Find and copy each line of the listing below that has the word "PBEsol" in it.

= = = =

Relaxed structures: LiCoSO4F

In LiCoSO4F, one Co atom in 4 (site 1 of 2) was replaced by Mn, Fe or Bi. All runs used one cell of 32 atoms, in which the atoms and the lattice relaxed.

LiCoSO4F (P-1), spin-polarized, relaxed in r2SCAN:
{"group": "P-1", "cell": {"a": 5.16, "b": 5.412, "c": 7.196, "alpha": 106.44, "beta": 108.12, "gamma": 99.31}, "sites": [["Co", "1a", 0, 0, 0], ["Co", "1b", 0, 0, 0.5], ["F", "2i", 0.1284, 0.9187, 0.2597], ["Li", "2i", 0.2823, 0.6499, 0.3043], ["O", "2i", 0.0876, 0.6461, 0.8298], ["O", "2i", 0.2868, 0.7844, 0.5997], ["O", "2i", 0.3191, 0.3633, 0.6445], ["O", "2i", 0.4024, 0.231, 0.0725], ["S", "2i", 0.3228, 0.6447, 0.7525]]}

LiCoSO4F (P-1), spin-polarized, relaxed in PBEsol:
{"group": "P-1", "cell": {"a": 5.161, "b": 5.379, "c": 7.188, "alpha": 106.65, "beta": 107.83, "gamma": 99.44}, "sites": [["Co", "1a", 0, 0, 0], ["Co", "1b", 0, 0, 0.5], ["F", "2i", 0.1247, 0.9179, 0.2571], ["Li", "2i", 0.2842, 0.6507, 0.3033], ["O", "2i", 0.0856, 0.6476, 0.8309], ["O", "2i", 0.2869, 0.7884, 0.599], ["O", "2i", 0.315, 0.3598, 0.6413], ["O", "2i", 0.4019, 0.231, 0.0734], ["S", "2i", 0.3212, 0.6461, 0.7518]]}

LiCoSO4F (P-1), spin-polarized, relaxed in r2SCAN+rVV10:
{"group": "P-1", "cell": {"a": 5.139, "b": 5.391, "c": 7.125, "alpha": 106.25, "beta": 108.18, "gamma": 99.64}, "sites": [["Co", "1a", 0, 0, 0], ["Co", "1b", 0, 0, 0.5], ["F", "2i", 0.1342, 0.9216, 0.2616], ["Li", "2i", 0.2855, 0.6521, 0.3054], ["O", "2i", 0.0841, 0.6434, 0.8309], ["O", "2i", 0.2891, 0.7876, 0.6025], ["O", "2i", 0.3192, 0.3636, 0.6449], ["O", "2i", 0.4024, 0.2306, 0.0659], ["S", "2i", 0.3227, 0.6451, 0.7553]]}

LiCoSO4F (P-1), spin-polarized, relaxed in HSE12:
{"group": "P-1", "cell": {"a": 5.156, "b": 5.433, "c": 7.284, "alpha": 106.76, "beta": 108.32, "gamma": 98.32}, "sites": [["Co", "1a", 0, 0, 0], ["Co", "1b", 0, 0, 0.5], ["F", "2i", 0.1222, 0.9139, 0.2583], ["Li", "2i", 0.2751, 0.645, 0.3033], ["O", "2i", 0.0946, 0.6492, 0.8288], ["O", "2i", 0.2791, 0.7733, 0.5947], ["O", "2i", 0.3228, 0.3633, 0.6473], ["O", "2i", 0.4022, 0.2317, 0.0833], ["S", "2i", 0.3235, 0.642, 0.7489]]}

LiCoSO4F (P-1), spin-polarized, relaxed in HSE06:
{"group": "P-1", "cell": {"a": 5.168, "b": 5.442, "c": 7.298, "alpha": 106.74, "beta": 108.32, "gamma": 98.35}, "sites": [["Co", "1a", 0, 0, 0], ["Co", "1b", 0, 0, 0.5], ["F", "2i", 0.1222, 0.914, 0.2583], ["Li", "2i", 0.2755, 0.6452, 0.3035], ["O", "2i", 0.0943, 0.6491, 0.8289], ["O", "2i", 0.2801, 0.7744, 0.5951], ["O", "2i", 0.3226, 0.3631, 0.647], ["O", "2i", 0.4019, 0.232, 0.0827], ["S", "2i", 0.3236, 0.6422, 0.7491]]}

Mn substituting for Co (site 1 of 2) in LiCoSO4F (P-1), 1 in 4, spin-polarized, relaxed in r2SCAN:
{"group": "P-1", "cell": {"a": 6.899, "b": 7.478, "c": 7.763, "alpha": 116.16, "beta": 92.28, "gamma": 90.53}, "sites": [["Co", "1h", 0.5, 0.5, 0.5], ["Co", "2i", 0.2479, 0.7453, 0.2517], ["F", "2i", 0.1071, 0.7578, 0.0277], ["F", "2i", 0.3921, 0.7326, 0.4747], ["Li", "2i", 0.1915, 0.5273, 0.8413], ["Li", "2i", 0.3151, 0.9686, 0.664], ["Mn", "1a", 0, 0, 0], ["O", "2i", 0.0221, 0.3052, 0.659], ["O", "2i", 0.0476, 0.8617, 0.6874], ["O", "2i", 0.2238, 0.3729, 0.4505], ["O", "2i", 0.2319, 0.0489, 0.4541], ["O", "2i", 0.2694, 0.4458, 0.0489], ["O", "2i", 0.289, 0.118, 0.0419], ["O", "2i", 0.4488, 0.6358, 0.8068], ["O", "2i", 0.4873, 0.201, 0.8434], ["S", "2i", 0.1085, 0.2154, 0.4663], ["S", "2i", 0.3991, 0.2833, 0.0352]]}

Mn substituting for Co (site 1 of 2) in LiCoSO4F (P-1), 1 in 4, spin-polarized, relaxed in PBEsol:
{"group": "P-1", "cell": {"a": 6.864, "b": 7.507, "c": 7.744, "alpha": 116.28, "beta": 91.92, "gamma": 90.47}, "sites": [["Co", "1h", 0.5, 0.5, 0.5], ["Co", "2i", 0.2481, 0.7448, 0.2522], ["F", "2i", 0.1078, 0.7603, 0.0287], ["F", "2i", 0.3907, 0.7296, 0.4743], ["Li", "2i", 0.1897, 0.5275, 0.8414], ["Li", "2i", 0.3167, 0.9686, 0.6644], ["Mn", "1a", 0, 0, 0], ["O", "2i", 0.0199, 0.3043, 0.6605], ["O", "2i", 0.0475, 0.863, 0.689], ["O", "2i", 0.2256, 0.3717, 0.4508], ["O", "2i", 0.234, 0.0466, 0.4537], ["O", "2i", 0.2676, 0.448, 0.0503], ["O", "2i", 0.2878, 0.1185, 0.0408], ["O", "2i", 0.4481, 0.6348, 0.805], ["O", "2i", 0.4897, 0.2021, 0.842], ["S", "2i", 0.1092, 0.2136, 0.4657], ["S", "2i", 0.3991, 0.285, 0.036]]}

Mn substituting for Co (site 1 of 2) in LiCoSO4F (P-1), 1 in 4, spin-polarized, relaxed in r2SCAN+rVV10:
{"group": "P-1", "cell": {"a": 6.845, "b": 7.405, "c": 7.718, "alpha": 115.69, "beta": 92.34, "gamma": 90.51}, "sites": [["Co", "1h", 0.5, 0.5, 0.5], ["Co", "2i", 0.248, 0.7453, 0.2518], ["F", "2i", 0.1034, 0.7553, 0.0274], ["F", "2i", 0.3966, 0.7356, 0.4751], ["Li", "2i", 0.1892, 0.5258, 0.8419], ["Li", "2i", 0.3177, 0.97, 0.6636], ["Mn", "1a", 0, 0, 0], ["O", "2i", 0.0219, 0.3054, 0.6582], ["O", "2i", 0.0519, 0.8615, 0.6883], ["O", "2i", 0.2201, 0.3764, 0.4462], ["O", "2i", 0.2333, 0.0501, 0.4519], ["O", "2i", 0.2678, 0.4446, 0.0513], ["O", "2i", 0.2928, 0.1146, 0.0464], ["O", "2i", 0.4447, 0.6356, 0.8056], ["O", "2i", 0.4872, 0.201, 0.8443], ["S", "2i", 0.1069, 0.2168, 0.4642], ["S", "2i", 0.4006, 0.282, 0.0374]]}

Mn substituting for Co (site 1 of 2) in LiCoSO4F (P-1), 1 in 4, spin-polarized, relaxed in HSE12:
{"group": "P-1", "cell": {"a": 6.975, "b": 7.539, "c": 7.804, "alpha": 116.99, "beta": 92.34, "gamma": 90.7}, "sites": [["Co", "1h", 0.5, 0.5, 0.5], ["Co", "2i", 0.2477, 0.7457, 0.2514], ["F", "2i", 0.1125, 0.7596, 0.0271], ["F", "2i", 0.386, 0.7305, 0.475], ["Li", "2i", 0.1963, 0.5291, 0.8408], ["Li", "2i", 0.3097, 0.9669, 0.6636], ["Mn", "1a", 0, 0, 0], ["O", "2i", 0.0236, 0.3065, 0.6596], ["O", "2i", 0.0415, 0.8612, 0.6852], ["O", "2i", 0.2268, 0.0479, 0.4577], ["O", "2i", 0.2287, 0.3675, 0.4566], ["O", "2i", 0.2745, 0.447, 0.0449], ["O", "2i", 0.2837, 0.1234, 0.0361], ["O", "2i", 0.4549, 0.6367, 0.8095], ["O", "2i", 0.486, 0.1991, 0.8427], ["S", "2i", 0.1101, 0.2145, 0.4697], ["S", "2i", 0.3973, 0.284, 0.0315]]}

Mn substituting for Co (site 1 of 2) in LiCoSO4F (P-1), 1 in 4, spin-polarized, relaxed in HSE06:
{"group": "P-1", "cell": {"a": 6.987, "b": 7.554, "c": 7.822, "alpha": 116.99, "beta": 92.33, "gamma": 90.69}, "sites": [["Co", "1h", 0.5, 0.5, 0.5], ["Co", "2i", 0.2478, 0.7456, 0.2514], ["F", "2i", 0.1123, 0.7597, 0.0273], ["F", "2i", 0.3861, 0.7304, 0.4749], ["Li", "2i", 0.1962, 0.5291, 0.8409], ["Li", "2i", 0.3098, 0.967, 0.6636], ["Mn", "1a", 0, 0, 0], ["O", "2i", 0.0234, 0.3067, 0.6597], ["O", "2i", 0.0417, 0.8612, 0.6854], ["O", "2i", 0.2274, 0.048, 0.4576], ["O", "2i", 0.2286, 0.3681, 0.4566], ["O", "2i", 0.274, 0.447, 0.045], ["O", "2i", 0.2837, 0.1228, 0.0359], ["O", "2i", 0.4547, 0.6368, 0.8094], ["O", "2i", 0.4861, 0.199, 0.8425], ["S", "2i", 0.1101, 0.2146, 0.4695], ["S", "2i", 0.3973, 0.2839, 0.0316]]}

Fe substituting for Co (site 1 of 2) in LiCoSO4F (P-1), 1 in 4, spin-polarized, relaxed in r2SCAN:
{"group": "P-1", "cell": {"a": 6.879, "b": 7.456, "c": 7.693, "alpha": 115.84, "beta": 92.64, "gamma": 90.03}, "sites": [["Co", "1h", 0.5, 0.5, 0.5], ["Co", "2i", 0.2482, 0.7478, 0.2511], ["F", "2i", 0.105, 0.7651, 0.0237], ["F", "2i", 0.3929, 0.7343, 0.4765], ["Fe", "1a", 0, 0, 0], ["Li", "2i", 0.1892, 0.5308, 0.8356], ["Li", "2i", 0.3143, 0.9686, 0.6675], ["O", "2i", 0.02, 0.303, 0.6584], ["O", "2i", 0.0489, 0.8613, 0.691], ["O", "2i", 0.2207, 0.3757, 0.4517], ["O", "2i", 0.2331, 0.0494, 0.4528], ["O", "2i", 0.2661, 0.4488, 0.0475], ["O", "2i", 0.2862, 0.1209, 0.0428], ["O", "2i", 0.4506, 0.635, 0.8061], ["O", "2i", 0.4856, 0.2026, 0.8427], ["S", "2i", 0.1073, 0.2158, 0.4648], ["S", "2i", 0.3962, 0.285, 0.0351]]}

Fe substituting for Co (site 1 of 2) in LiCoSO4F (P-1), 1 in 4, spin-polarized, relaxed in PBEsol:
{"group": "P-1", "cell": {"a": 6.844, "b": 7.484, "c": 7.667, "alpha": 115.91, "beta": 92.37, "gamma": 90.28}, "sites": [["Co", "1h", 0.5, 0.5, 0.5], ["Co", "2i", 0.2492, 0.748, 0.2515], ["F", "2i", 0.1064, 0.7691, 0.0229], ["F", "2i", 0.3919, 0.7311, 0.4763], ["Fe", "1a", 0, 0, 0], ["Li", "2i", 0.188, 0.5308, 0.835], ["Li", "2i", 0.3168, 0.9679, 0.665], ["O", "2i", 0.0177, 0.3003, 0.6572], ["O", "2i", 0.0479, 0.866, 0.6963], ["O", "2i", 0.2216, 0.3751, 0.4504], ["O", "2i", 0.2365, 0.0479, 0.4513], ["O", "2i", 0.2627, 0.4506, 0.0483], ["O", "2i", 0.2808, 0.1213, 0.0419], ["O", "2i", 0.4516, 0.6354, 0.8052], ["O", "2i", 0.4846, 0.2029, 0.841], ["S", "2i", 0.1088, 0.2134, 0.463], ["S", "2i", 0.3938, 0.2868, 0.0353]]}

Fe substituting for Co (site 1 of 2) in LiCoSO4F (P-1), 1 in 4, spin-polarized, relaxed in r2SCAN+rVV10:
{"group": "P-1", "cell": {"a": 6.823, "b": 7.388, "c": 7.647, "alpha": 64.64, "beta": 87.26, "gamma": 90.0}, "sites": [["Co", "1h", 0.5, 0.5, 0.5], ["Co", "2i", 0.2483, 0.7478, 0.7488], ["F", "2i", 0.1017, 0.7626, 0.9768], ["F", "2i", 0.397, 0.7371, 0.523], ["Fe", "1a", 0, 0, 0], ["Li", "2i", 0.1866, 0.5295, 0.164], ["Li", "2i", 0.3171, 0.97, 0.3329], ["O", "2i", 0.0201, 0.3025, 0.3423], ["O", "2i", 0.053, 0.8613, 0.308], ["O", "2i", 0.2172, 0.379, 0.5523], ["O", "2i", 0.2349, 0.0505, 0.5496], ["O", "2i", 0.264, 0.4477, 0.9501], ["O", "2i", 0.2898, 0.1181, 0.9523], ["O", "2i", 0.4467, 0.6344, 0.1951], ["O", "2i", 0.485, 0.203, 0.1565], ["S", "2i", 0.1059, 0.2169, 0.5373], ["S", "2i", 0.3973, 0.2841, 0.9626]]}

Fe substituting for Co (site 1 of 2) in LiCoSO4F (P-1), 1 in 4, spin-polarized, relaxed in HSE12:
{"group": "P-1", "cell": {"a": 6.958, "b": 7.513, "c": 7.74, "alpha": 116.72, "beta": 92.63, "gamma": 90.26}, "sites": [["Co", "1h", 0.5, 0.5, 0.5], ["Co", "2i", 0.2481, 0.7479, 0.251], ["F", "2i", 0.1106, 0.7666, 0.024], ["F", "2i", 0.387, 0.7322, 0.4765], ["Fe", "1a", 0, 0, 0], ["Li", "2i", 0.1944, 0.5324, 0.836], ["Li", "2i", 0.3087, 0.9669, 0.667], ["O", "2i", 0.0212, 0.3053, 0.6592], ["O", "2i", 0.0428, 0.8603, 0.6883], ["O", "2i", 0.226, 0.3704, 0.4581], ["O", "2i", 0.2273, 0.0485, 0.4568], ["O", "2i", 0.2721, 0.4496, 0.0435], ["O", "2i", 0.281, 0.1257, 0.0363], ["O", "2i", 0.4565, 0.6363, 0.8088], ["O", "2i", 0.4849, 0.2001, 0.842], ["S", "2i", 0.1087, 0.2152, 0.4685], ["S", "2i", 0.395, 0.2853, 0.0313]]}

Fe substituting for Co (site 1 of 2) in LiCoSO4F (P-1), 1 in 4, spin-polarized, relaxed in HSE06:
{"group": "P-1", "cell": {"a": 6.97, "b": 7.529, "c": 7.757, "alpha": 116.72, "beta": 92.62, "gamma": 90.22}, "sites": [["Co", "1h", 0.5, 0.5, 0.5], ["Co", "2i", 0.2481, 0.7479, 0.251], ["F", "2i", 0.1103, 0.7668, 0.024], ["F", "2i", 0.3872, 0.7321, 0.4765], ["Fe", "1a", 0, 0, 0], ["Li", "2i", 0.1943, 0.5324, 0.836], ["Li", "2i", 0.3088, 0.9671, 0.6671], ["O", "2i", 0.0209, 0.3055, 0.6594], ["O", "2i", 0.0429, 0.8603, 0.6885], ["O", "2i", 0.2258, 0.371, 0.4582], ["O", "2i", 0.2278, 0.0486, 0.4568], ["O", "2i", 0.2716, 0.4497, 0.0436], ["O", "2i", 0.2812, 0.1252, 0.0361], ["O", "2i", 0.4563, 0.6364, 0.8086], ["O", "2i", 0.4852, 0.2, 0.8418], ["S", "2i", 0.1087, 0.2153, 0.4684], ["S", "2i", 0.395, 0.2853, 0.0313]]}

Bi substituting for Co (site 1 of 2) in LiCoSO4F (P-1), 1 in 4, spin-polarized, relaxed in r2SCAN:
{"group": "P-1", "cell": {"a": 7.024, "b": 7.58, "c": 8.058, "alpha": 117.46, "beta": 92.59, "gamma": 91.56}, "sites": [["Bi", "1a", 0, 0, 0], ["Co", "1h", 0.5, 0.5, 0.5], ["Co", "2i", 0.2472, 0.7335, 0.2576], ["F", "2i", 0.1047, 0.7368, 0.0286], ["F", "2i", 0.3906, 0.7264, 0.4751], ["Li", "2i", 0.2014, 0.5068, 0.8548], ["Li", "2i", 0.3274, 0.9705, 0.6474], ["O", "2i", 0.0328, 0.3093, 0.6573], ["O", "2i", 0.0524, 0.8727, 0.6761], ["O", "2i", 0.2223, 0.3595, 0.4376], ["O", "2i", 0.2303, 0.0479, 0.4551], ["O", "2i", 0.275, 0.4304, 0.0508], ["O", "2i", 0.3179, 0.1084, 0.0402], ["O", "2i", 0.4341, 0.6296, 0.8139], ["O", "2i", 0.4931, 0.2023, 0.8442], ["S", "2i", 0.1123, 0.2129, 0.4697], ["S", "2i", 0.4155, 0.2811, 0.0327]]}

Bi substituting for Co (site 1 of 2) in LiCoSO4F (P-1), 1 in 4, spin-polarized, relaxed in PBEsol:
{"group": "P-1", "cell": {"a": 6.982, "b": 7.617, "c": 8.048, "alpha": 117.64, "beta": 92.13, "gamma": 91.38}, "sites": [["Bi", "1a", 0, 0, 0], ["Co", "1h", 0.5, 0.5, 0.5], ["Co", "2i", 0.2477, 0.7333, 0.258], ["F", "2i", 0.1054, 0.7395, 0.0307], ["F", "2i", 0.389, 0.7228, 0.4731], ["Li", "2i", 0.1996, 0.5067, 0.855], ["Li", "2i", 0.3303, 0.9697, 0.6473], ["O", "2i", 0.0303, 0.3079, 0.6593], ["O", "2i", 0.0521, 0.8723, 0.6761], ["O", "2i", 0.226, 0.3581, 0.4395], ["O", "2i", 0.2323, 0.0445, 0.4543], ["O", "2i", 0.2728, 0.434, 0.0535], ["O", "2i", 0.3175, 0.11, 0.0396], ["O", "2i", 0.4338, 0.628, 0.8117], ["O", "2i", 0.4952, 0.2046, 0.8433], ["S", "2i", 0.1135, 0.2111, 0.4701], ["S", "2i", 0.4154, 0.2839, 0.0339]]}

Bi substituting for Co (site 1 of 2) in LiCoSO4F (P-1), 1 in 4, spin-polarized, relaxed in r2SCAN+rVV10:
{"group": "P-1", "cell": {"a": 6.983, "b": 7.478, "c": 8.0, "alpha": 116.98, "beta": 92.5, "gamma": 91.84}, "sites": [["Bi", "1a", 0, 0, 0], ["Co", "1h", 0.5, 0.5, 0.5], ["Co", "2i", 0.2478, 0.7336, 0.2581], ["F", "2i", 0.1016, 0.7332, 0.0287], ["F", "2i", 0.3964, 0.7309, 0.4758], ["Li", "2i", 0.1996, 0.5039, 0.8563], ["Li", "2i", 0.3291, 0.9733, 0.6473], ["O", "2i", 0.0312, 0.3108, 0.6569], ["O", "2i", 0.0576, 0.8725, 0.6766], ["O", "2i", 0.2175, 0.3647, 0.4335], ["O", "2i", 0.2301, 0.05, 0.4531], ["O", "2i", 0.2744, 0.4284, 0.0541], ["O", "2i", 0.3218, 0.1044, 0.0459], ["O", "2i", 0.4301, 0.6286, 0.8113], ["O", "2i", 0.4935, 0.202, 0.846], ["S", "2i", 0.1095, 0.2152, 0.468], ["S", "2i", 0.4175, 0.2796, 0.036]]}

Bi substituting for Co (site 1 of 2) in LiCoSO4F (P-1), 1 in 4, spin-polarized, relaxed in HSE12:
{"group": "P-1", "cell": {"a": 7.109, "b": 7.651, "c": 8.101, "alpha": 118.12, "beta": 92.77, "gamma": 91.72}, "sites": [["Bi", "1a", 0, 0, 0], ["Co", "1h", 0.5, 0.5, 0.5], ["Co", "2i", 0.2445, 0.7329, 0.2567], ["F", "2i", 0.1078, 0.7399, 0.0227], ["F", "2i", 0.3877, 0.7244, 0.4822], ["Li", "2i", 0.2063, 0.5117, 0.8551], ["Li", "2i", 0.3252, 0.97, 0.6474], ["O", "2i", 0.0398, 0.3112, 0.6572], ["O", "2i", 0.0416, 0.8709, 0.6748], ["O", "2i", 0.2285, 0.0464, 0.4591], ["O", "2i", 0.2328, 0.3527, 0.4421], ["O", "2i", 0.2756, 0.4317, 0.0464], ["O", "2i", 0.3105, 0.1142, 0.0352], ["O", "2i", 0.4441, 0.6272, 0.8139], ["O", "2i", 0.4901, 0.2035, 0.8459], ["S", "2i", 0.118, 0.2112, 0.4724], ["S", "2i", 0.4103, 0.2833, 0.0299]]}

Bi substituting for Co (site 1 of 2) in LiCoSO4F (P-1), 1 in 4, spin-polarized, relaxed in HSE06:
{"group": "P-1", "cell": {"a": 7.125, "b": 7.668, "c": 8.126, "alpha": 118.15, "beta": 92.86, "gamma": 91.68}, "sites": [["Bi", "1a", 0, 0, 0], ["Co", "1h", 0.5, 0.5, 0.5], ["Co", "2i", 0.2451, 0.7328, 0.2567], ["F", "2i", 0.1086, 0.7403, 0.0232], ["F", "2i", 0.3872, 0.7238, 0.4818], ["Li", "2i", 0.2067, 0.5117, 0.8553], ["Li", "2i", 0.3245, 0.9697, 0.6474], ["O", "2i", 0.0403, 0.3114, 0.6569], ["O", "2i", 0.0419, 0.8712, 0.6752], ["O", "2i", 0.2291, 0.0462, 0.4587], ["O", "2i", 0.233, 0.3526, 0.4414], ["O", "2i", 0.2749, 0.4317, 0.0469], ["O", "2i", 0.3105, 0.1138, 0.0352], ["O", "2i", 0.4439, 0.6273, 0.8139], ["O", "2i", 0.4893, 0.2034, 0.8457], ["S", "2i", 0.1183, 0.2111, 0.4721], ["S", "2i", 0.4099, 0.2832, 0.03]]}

= = = =

■ ANSWER SPACE ■
LiCoSO4F (P-1), spin-polarized, relaxed in PBEsol:
Mn substituting for Co (site 1 of 2) in LiCoSO4F (P-1), 1 in 4, spin-polarized, relaxed in PBEsol:
Fe substituting for Co (site 1 of 2) in LiCoSO4F (P-1), 1 in 4, spin-polarized, relaxed in PBEsol:
Bi substituting for Co (site 1 of 2) in LiCoSO4F (P-1), 1 in 4, spin-polarized, relaxed in PBEsol:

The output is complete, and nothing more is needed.